By many measures, the U.S. relationship with Canada is its most important. After all, Canada is its most important trading partner and shares the longest border with the U.S. Yet how to explain the continuing
recent war of words between the U.S. and Canada. After new U.S. ambassador to Canada David Wilkins chided the Canadian government for "emotional outburts" about the ongoing softwood lumber dispute, Canadian Industry Minister David Emerson provided this
outburst:
Are we going to stand together? Are we going to unite? Are we going to be stronger than the sum of our parts, or are we going to endlessly be bickering amongst ourselves and allow the bully to basically mop the floor with us?Not only are Canadian leaders furious, but they must even more furious that their fury is essentially being ignored by the U.S. media and public (as the NYT notes
here).
Sometimes, the Canadian image of themselves being ignored and bullied by the U.S. is accurate. I don't think, though, that this is one of those cases. The U.S. actually has a somewhat defensible legal
position, certainly more defensible than I first thought from reading Canadian media descriptions of the U.S. "ignoring" the NAFTA ruling. The U.S. does not believe that it has an obligation to comply with the most recent NAFTA decision on softwood lumber because the U.S. International Trade Commission made a new
2004 determination of (presumably new) injury caused by Canadian subsidies. This new determination was not examined in the NAFTA proceeding (which ruled on a 2002 ITC determination that was implemented. see
here for the full NAFTA decision.).
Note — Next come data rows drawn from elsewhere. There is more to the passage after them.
Gd5Al3 on Si(111) by ML-r²SCAN with HSE06 band edges (remark: this method failed a lab check; 4f levels left out) → electron barrier 0.29 eV
Zr2Si contact to N-terminated diamond(111) by ML-r²SCAN with HSE06 band edges (remark: this method failed a lab check) → electron barrier 1.87 eV
Tm contact to β-Ga2O3(100) by ML-r²SCAN with HSE06 band edges (remark: this method failed a lab check; 4f levels left out) → electron barrier 0.06 eV
La3Se4 contact to GaN(10-10) by ML-r²SCAN with HSE06 band edges (remark: this method failed a lab check) → electron barrier 0.64 eV
CoAl contact to ZnO(000-1) by ML-r²SCAN with HSE06 band edges (remark: this method failed a lab check) → electron barrier -0.08 eV
V3Pt on Ga2AsSb(001) by ML-r²SCAN with HSE06 band edges (remark: this method failed a lab check) → electron barrier 0.20 eV
VNi3 contact to Si(110), with interfacial Ba by ML-r²SCAN with HSE06 band edges (remark: this method failed a lab check) → electron barrier 0.39 eV
Fe3Sn contact to AlGaN2(0001) by ML-r²SCAN with HSE06 band edges (remark: this method failed a lab check) → electron barrier 1.71 eV
TiCu contact to 6H-SiC(000-1) by ML-r²SCAN with HSE06 band edges (remark: this method failed a lab check) → electron barrier 0.80 eV
VRh contact to H-terminated diamond(110) by ML-r²SCAN with HSE06 band edges (remark: this method failed a lab check) → electron barrier 4.68 eV
TaIr3 contact to 6H-SiC(0001) by ML-r²SCAN with HSE06 band edges (remark: this method failed a lab check) → electron barrier 1.64 eV
Mg2Cu contact to 6H-SiC(000-1) by ML-r²SCAN with HSE06 band edges (remark: this method failed a lab check) → electron barrier 1.52 eV
NbS on 3C-SiC(001) by ML-r²SCAN with HSE06 band edges (remark: this method failed a lab check) → electron barrier 0.10 eV
SnP3 contact to Si(111), with interfacial Hf by ML-r²SCAN with HSE06 band edges (remark: this method failed a lab check) → electron barrier 0.15 eV
Pt3Si contact to Ge(111) by ML-r²SCAN with HSE06 band edges (remark: this method failed a lab check) → electron barrier 0.73 eV
TiC contact to ZnO(0001) by ML-r²SCAN with HSE06 band edges (remark: this method failed a lab check) → electron barrier -0.35 eV
Fe3Si on 3C-SiC(110) by ML-r²SCAN with HSE06 band edges (remark: this method failed a lab check) → electron barrier 0.46 eV
Pt3Si on SiGe(001) by ML-r²SCAN with HSE06 band edges (remark: this method failed a lab check) → electron barrier 0.82 eV
Lu3Si5 contact to GaN(000-1) by ML-r²SCAN with HSE06 band edges (remark: this method failed a lab check) → electron barrier -0.03 eV
Pt5Ga3 on Si(111) by ML-r²SCAN with HSE06 band edges (remark: this method failed a lab check) → electron barrier 0.74 eV
TiNi2Ga on Cd2SeTe(110) by ML-r²SCAN with HSE06 band edges (remark: this method failed a lab check) → electron barrier -0.31 eV
NbSn2 contact to CdZnTe2(110) by ML-r²SCAN with HSE06 band edges (remark: this method failed a lab check) → electron barrier 0.77 eV
MoIr3 contact to 6H-SiC(000-1) by ML-r²SCAN with HSE06 band edges (remark: this method failed a lab check) → electron barrier 0.88 eV
TiRh3 on 4H-SiC(0001) by ML-r²SCAN with HSE06 band edges (remark: this method failed a lab check) → electron barrier 1.55 eV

# Approximate values from a learned model for possibly hypothetical materials (not calculations)

ML-r²SCAN+rVV10 run on Rb3Ba2NpSe2S4 [I-4] finished: formation energy per atom = -1.80 eV per atom
ML-r²SCAN+rVV10 run on Ga2Zr3S6 [C2/m] finished: rigidity modulus = 27.8 GPa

Values estimated by a neural network for known or invented materials:

| Formula | Symmetry | Case | Method | Migration energy barrier [eV] |
|---|---|---|---|---|
| wurtzite-stannite MnCu2GeS4 | - | migration of the Cu vacancy, ion charge: 1, path: the easiest | ML-r²SCAN on a learned potential's paths | 0.90 |
| magnesium gallium oxide (MgGa2O4) | No. 227 | interstitial Mg (Mg(i)) diffusion, ion charge: 2, path: the easiest | ML-r²SCAN on a learned potential's paths | 0.51 |
| InBaKP2 | No. 12 | migration of the K vacancy, ion charge: 2, path: the easiest | ML-HSE06 on a learned potential's paths | 0.52 |
| MnZrGe | No. 62 | migration of the Zr vacancy, path: the easiest | ML-r²SCAN on a learned potential's paths | 2.10 |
formula & functional & ideal work of separation (unrelaxed) [J m⁻²] \\
\hline
MoTe₂ monolayer in contact with CoSi₂(110) & ML-r2SCAN+rVV10 & 0.82 \\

Moreover, that new 2004 determination was made in response to a WTO panel decision on this same dispute. Indeed, the WTO issued another ruling
yesterday that backed up the U.S. position. Here is the U.S.T.R. spokesman's
explanation of this interpretation here and a further statement
here.
Bottom line: The Canadian government is definitely overreacting here by claiming that this lumber dispute is about respect or compliance with the NAFTA process. After all, the U.S. is acting here in compliance with the WTO process. So what we have here is a messy dispute flying back and forth between two different international dispute resolution systems which may or may not be in conflict with each other. In such a mess of a dispute, a negotiated settlement may be the more efficient solution.
Canadian leaders, however, prefer to whine about U.S. bullying and petulantly refuse to negotiate. All this pouting, however, is going to only reinforce Canada's image among Americans as a country we don't have to take seriously.